The women ignored by the #MeToo movement

The women ignored by the #MeToo movement

In Australia, where nearly one in five women has experienced sexual violence, and almost one in three women has experienced physical violence since the age of 15, the common refrain we're often met with is that "Australia says no to violence against women", but is this an all-encompassing principle?

#MeToo has moved so quickly across social media platforms, it's easy to imagine we've heard from everyone. But in Australia, the state's targeting of communities of colour, and the sensationalist, hyper-focus on Muslims and Arabs by media outlets, has been left out of the conversation on gender-based violence.

In February, one of the largest surveys ever conducted on the subject of racism and discrimination in Australia, commissioned by SBS with Western Sydney University, revealed that "31.6 per cent of respondents claimed to have 'negative' feelings towards Muslim Australians, 22.4 per cent claimed to have 'negative' feelings towards Middle-­Eastern Australians".
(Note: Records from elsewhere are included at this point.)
Computed values

Formula & Symmetry & Case & Theory & Result \\
\hline
Au$_{3}$Sb$_{2}$ & Ibam & (010) surface, 5.7-Å-thick slab & LDA & density of states within about 0.2 eV of the Fermi level 0.671 states/eV per atom \\
SrAg$_{2}$AlSe$_{4}$ & I222 & (001) surface, 7.8-Å-thick slab & SG4 & density of states within about 0.2 eV of the Fermi level 0.517 states/eV per atom \\
RuFeIrSi & F$\bar{4}$3m & (110) surface, 4.2-Å-thick slab & PBEsol & density of states within about 0.2 eV of the Fermi level 0.953 states/eV per atom; spin polarisation near the Fermi level 14.23 %; largest spin moment on one atom 3.034 μB \\
Cu$_{4}$As & I4/m & (110) surface, 12.3-Å-thick slab & r2SCAN+D3(BJ) & density of states within about 0.2 eV of the Fermi level 0.248 states/eV per atom \\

First-principles data

* monoclinic Rh2BiSb in P2_1/c, Sb-121 Moessbauer spectrometry: r2SCAN isomer shift at Sb nuclei (InSb standard) 1.28 mm/s, nuclear quadrupole coupling constant of antimony -3.52 mm/s, zz component of the Sb electric-field-gradient tensor in its principal axis system 8.04 ×10²¹ V/m², η of the EFG at Sb 0.66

RbSbAs$_{2}$O$_{8}$ (space group R$\bar{3}$) was studied in r²SCAN + spin-orbit coupling, where its valence spin splitting equals 0.00 meV, its valence spin splitting coefficient α equals 0.00 eV Å, its conduction spin splitting equals 0.00 meV and its conduction spin splitting coefficient α equals 0.00 eV Å.
Within r²SCAN + spin-orbit coupling, ZnScInF6 (space group P312) is found to have a valence spin splitting of 0.00 meV and a conduction spin splitting of 0.00 meV.
Ca$_{2}$VO$_{7}$As (space group Cm) was studied in r²SCAN + spin-orbit coupling, where its valence spin splitting equals 0.00 meV and its conduction spin splitting equals 0.00 meV.
Within r²SCAN + spin-orbit coupling, AlHgAgF$_{6}$ (space group P$\bar{3}$1c) is found to have a valence spin splitting of 0.00 meV, a valence spin splitting coefficient α of 0.00 eV Å, a conduction spin splitting of 0.00 meV and a conduction spin splitting coefficient α of 0.00 eV Å.
In$_{2}$TlKBr$_{4}$ (space group P2/m) was studied in r²SCAN + spin-orbit coupling, where its valence spin splitting equals 0.00 meV, its valence spin splitting coefficient α equals 0.00 eV Å, its conduction spin splitting equals 0.00 meV and its conduction spin splitting coefficient α equals 0.00 eV Å.
CsRb2Tl3Br6 (space group C2/m) was studied in r²SCAN + spin-orbit coupling, where its valence spin splitting equals 0.00 meV, its valence spin splitting coefficient α equals 0.00 eV Å, its conduction spin splitting equals 0.00 meV and its conduction spin splitting coefficient α equals 0.00 eV Å.
Cu$_{4}$Na$_{2}$S$_{3}$ (space group C2/m) was studied in r²SCAN + spin-orbit coupling, where its valence spin splitting equals 0.00 meV, its valence spin splitting coefficient α equals 0.00 eV Å, its conduction spin splitting equals 0.00 meV and its conduction spin splitting coefficient α equals 0.00 eV Å.
Ca$_{2}$Cs$_{3}$At$_{2}$Cl$_{5}$ (space group I4/mmm) was studied in r²SCAN + spin-orbit coupling, where its valence spin splitting equals 0.00 meV, its valence spin splitting coefficient α equals 0.00 eV Å, its conduction spin splitting equals 0.00 meV and its conduction spin splitting coefficient α equals 0.00 eV Å.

There is a kind of moral hysteria that has taken over political circles in Australia, and not necessarily only those occupied by the likes of Pauline Hanson and her One Nation party; the targets include the frightening caricatures of brown men and those awfully referred to as "boat people", as well as women hidden behind niqabs and burqas. Hanson is of course no stranger to theatrical anti-Muslim displays, which most recently included a stunt in parliament where she donned a burqa.
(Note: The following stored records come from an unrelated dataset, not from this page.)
Simulation summary

r²SCAN run on PbZrO3 [P4mm] (remark: has imaginary modes; without LO-TO splitting) finished: top optical phonon = 556 cm⁻¹
r²SCAN run on LiBeSb [P63mc] (remark: without LO-TO splitting) finished: top optical phonon = 457 cm⁻¹
r²SCAN run on Ca2GaTaO6 [C2/m] (remark: has imaginary modes; without LO-TO splitting) finished: top optical phonon = 847 cm⁻¹
r2SCAN+U run on Ba2CoReO6 [Fm-3m] (remark: without LO-TO splitting) finished: top optical phonon = 767 cm⁻¹
r2SCAN+U run on orthorhombic Pr2NiO4 [Cmce] (remark: has imaginary modes; without LO-TO splitting) finished: top optical phonon = 708 cm⁻¹
r²SCAN run on Lu2ZnO4 [C2/m] (remark: without LO-TO splitting) finished: top optical phonon = 710 cm⁻¹
r2SCAN+rVV10 run on In2Se3 [Imm2] (remark: without LO-TO splitting) finished: top optical phonon = 234 cm⁻¹ [expt.: In2Se3 (3-layer polytype, R3m): highest zone-centre phonon 250 cm⁻¹ (295 K, micro-Raman)]
r²SCAN run on RbSr(BH4)3 [Pna21] (remark: without LO-TO splitting) finished: top optical phonon = 2479 cm⁻¹
r2SCAN+rVV10 run on Ag2InGaTe4 [I-4] (remark: without LO-TO splitting) finished: top optical phonon = 199 cm⁻¹
r2SCAN+rVV10 run on Al2GeCl8 [C2/m] (remark: without LO-TO splitting) finished: top optical phonon = 545 cm⁻¹
r2SCAN+rVV10 run on CsPrCdTe3 [Cmcm] (remark: without LO-TO splitting) finished: top optical phonon = 163 cm⁻¹
r²SCAN run on SrBi2Ta2O9 [Aea2] (remark: has imaginary modes; without LO-TO splitting) finished: top optical phonon = 937 cm⁻¹
r²SCAN run on Ru7B3 [P63mc] (remark: without LO-TO splitting) finished: top optical phonon = 650 cm⁻¹
r²SCAN run on NbP [I41md] (remark: without LO-TO splitting) finished: top optical phonon = 390 cm⁻¹ [expt.: highest zone-centre phonon 389.2 cm⁻¹ (non-centrosymmetric body-centred tetragonal (NbAs type), single crystal, 300 K, polarized micro-Raman)]
r2SCAN+U run on Mg6ZnVO8 [P4/mmm] (remark: without LO-TO splitting) finished: top optical phonon = 633 cm⁻¹
r2SCAN+U run on Mn2(PO4)F [C2/c] (remark: without LO-TO splitting) finished: top optical phonon = 1114 cm⁻¹
r2SCAN+U run on NaYNiWO6 [P21] (remark: without LO-TO splitting) finished: top optical phonon = 860 cm⁻¹
r²SCAN run on GeSiS4 [I-4] (remark: without LO-TO splitting) finished: top optical phonon = 527 cm⁻¹
r2SCAN+U run on SrMg14VO16 [Pmmm] (remark: without LO-TO splitting) finished: top optical phonon = 721 cm⁻¹
r²SCAN run on Fe2P-type Mn2P [P-62m] (remark: without LO-TO splitting) finished: top optical phonon = 429 cm⁻¹
r²SCAN run on CrSbSe [P213] (remark: without LO-TO splitting) finished: top optical phonon = 247 cm⁻¹
r2SCAN+U run on KMnPO4·H2O [Pmn21] (remark: has imaginary modes; without LO-TO splitting) finished: top optical phonon = 3567 cm⁻¹
r²SCAN run on In2GaAlS6 [C2/c] (remark: without LO-TO splitting) finished: top optical phonon = 484 cm⁻¹
r²SCAN run on TlC3H2Se [P-1] (remark: without LO-TO splitting) finished: top optical phonon = 3171 cm⁻¹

This performance came at the heel of her anti-burqa campaign, one that used Islamophobic hysteria, and gendered language targeting Muslim women, in order to pressure her colleagues in the Senate to passing stricter legislation. The language Hanson employs is meant to justify not only harsher laws against Muslim women, but leads to bigots to view them as targets.

When it comes to anti-Muslim violence overall, the largest victims of discriminatory policies as well as physical and verbal abuse are Muslim women. In a study conducted by the Islamophobia Register of Australia, between 2014 and 2015 there were 243 cases of verified Islamophobic incidents, and of those incidents nearly 80 per cent of victims were women, and "while lone males were more likely to be the perpetrator, lone Muslim women tended to be the victims."
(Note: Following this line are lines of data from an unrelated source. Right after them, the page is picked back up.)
r2SCAN meta-GGA run on Na2KH3F6 (space group No. 12) (remark: doubtful) finished: hole mass (harmonic mean over directions) = 2.941 m_e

LAK with a full core hole on r²SCAN geometries gives an O atom (neighbours Ga at 1.86 Å (which has 5 O), Ga at 1.87 Å (4 O), In at 2.18 Å (5 O)) in amorphous In-Ga-Zn oxide (In:Ga:Zn = 1:3:2) (defect-free, quenched sample 3, 1 eV broadening, energy scale calibrated to ZnO's measured peak) (remark: such values missed their lab check; a learned potential made the glass) a X-ray absorption onset E_onset at the O K edge (0.25 Mb criterion) of 531.88 eV, an E_centroid (O K-edge XAS, 528–548 eV) of 538.63 eV, an O K-edge XAS peak position (1st of 4 peaks) of 534.9 eV, an O K-edge XAS peak position (peak 2 of 4) of 538.5 eV, an O K-edge absorption peak energy (3rd of 4 peaks) of 540.6 eV and a 4th peak energy in O K-XANES (of 4 peaks) of 547.2 eV.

underdense amorphous InGaZnO4 of density 4.75 g/cm³, In atom (bonded to 6 O; to 5 O without the defect; 2.81 Å from the defect) at interstitial H (charge +1; as a hydroxyl; nearest metals Zn at 2.4 Å, Ga at 2.5 Å, Ga at 2.6 Å, In at 2.8 Å and In at 3.0 Å)
functional: LAK on r²SCAN geometries
remark: such values missed their lab check, which had only other elements; a learned potential made the glass; includes a lasting rearrangement of the glass
¹¹⁵In nuclear quadrupole coupling constant (C_Q): 235 MHz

In her book, Gendered Islamophobia: hate crime against Muslim Women, author Barbara Perry argues that the way in which Muslim women occupy intersecting spaces leaves them vulnerable to violence in ways that are unique and often overlooked by social scientists, as she writes,

"For these women, the Islamophobic violence they experience is different in its dynamics and impacts from that perpetrated against Muslim men; yet their gendered violence is experienced in ways that are distinct from that experienced by differently raced women."

Australia's women's rights programs need to expand beyond the focus on private violence, or the type that happens between intimate partners, relatives, and other close parties. In order to strengthen the fight against gendered violence - and amplify the philosophy behind #MeToo -- we need to have bigger conversations. We need public discourse on public violence motivated by anti-Muslim animus, and misconceptions of how Muslim women are perceived by larger society—where they exist as either in desperate need of saving from their own life choices, or as nothing more than incubators used by extremist elements.

The otherisation of Muslim women in Australian society has long excused the mendacious discrimination they face, and as we come to terms with a post-Weinstein world, where accountability remains a priority of all those impacted by similar abuse, we must draw attention to those who have been stripped of their power by politicians and pundits who are shaping the way we consume our politics.

It is happening here, in our suburbs, in our parliament houses, in our schools, and it is being plastered across our television screens. #MeToo is a mayday call, one which we must respond with solidarity. It is time to make gendered violence, in all its pernicious forms, visible.

Roqayah Chamseddine is a Sydney-based writer, and host of the Delete Your Account podcast.